NICE CHURCHY PATRIARCHY

Reclaiming Women’s Humanity from Evangelicalism

by Liz Cooledge Jenkins

Pub Date: Dec. 1st, 2023
ISBN: 9781958061404
Publisher: Apocryphile Press

Jenkins examines the sexism of evangelical communities.

The author, a writer and preacher, concentrates on patriarchy, which she defines as “the ways men hold more power than women and are valued more highly.” This inequity has governed her dealings with her church: “Everything about my relationship with evangelicalism was influenced by my gender as a woman,” she writes, “especially as a woman in ministry.” She stresses early on that she’s not talking about the most extreme evangelical communities, which adhere doctrinally to the stark misogyny found in the Bible—as she puts it, she’s talking about nice people who are nonetheless operating in an unfair system.
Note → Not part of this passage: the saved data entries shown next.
Calculated properties

Task: estimate the DFT (r2SCAN) result for a neutral missing niobium atom (VNb) in Ge23 Nb49 (space group Pm).
Answer: change of the net moment by a vacancy 0.00 μB

Q: What does r²SCAN+U give for the (0001) Co1 O3 Ti1 surface (space group R$\bar{3}$) (on: anion)?
A: The adsorption energy of H on an anion is 0.54 eV.

Task: estimate the DFT (r2SCAN) result for Hg6 N8 Zr13 (space group R$\bar{3}$m).
Answer: density 9.48 g/cm³, energy above competing phases 25 meV/atom, cohesive energy 5.52 eV/atom and states at Fermi level 0.43 per eV per atom

Task: estimate the DFT (r2SCAN) result for Fe8 Ru1 Si8 W7 (space group F$\bar{4}$3m).
Answer: largest atomic moment 0.87 μB, magnetisation 0.00 T and lead of parallel spins over the best other order -21 meV per magnetic atom

Q: What does DFT (r2SCAN) give for N5 Y6 (space group C2/m)?
A: The density is 5.61 g/cm³, the energy above competing phases is 10 meV/atom, the cohesive energy is 6.20 eV/atom and the states at Fermi level is 0.19 per eV per atom.

Task: estimate the r²SCAN+rVV10 result for the (001) surface of KW2O4F5 (space group I-42m).
Answer: semilocal electron affinity 5.23 eV and semilocal ionisation energy 9.30 eV

Task: estimate the DFT (r2SCAN) result for CsPt5Ga8 (space group P4/mmm).
Answer: formation energy -0.55 eV/atom

Task: estimate the r²SCAN+rVV10 result for the (0001) surface of LiMg2AsI2 (space group P-3m1).
Answer: ionization energy 5.09 eV

Task: estimate the DFT (PBEsol) result for the (331) V1 W1 surface (space group Fd$\bar{3}$m).
Answer: work function 4.50 eV

Task: estimate the r²SCAN+rVV10 result for S6 Sb1 Sc3 (space group R$\bar{3}$).
Answer: volume 22.1 Å³/atom

Q: What does r²SCAN+rVV10 give for zinc-blende BAs?
A: The density is 5.23 g/cm³, the energy above competing phases is 7 meV/atom and the cohesive energy is 4.80 eV/atom.
In the lab, it shows a density of 5.22 g/cm³.

Task: estimate the DFT (r2SCAN) result for Fe2 Mn1 Sn3 (space group Cmmm).
Answer: shear modulus 53 GPa and Young's modulus 126 GPa

Task: estimate the DFT (r2SCAN) result for Rh3 Se8 (space group R$\bar{3}$).
Answer: bulk modulus 87 GPa

Q: What does DFT (r2SCAN) give for Ga1 Mg1 Ni1 (space group P4/nmm)?
A: The formation energy is -0.28 eV/atom.

Q: What does DFT (r2SCAN) give for the (110) surface of NaBa2OsO6 (space group Fm-3m)?
A: The work function is 4.00 eV.

Q: What does DFT (r2SCAN) give for Nb2 Ni3 Si1 (space group P4$_3$32)?
A: The density is 8.36 g/cm³, the energy above competing phases is 15 meV/atom, the cohesive energy is 5.74 eV/atom and the states at Fermi level is 0.63 per eV per atom.

Task: estimate the DFT (r2SCAN) result for the (0001) Al2 Hg1 S3 surface (space group P$\bar{3}$m1) (another cut).
Answer: surface energy 0.17 J/m2

Q: What does hybrid DFT (HSE06) give for C1 N4 Si2 (space group Aea2)?
A: The formation energy is -0.69 eV/atom.

Q: What does DFT (r2SCAN) give for the (210) surface of orthorhombic MgSiN2 (space group Pna21) (remark: may be polar)?
A: The surface energy is 2.33 J/m2.

Q: What does DFT (r2SCAN) give for La1 Na1 O4 Si1 (space group Pnma)?
A: The volume is 13.3 Å³/atom.

Task: estimate the r²SCAN+U result for O9 Th2 V2 (space group Cmce).
Answer: shear modulus 30 GPa and Young's modulus 83 GPa

Q: What does r²SCAN+rVV10 give for ordered SnTe$_{0.25}$Se$_{0.75}$ (space group Cmc2$_1$)?
A: The formation energy is -0.42 eV/atom.

Task: estimate the r²SCAN+rVV10 result for Bi7 Se11 (space group P3m1).
Answer: density 7.42 g/cm³, energy above competing phases 39 meV/atom, cohesive energy 3.03 eV/atom and states at Fermi level 0.23 per eV per atom

Q: What does DFT (r2SCAN) give for Bi14SnTcAs8S12 (space group P3m1)?
A: The bulk modulus is 28 GPa.

Q: What does DFT (r2SCAN) give for the (10$\bar{1}$0) Be1 Ru3 surface (space group P6$_3$/mmc)?
A: The work function is 4.88 eV.

Q: What does r²SCAN0 give for Au1 O32 Sr16 Zr7 (space group P$\bar{1}$)?
A: The volume is 15.1 Å³/atom.

Q: What does hybrid DFT (HSE06) give for Al1 Cu1 Mg1 Se4 Zn1 (space group I$\bar{4}$)?
A: The calculated band gap is 2.53 eV.

Q: What does DFT (r2SCAN) give for Ba3 Ca2 Cu1 O13 V3 (space group P6$_3$/m)?
A: The net magnetic moment is 0.00 μB/atom.

Task: estimate the DFT (r2SCAN) result for a neutral missing aluminum atom (VAl) in Al12 Hf35 N25 (space group C2/m) (Al-rich).
Answer: formation energy 0.86 eV

Q: What does r²SCANh give for Co4 Cr1 Mn3 S8 (space group P$\bar{4}$)?
A: The net magnetic moment is 0.44 μB/atom.

Task: estimate the DFT (r2SCAN) result for the (112) Ag1 Ca1 O4 P1 surface (space group Cmcm) (remark: perhaps lowered by a distortion).
Answer: surface energy 0.66 J/m2

Task: estimate the r²SCANh result for Au1 Ga14 In1 O24 (space group P1).
Answer: calculated band gap with spin-orbit coupling 2.28 eV, density 6.37 g/cm³ and energy above competing phases 51 meV/atom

Jenkins chronicles her interactions with these nice people and nice congregations, starting in earnest with her undergraduate years at Stanford attending a nondenominational evangelical institution she calls Faith Bible Church, where people were kind and genuine. Jenkins had grown up in a church that endeavored to make its female members and pastors feel seen and respected; the change to the polite but lock-step patriarchy of other communities was jarring. These pages recount her growing awareness of church attitudes and her pointed reading of the Bible in search of counterbalancing teachings. “Because the Bible is not just full of patriarchal assumptions and mixed messages for women,” she writes. “It’s also full of liberation—if we’re looking for it.” Her analysis of familiar biblical characters, including Miriam, Pharaoh’s daughter, and the women in the parables of Jesus, is sharp and compelling, though it sometimes shows evangelical overreach, as when she writes, “Whatever she might have come to mean to us over two thousand years, though, Mary was a real historical human” (there is no historical verification for the Virgin Mary). But the energy and optimism in this text will be a pure gift to her fellow Christians yearning for a more enlightened church.

A sympathetic but clear-eyed look at the polite patriarchies that rule modern Christianity.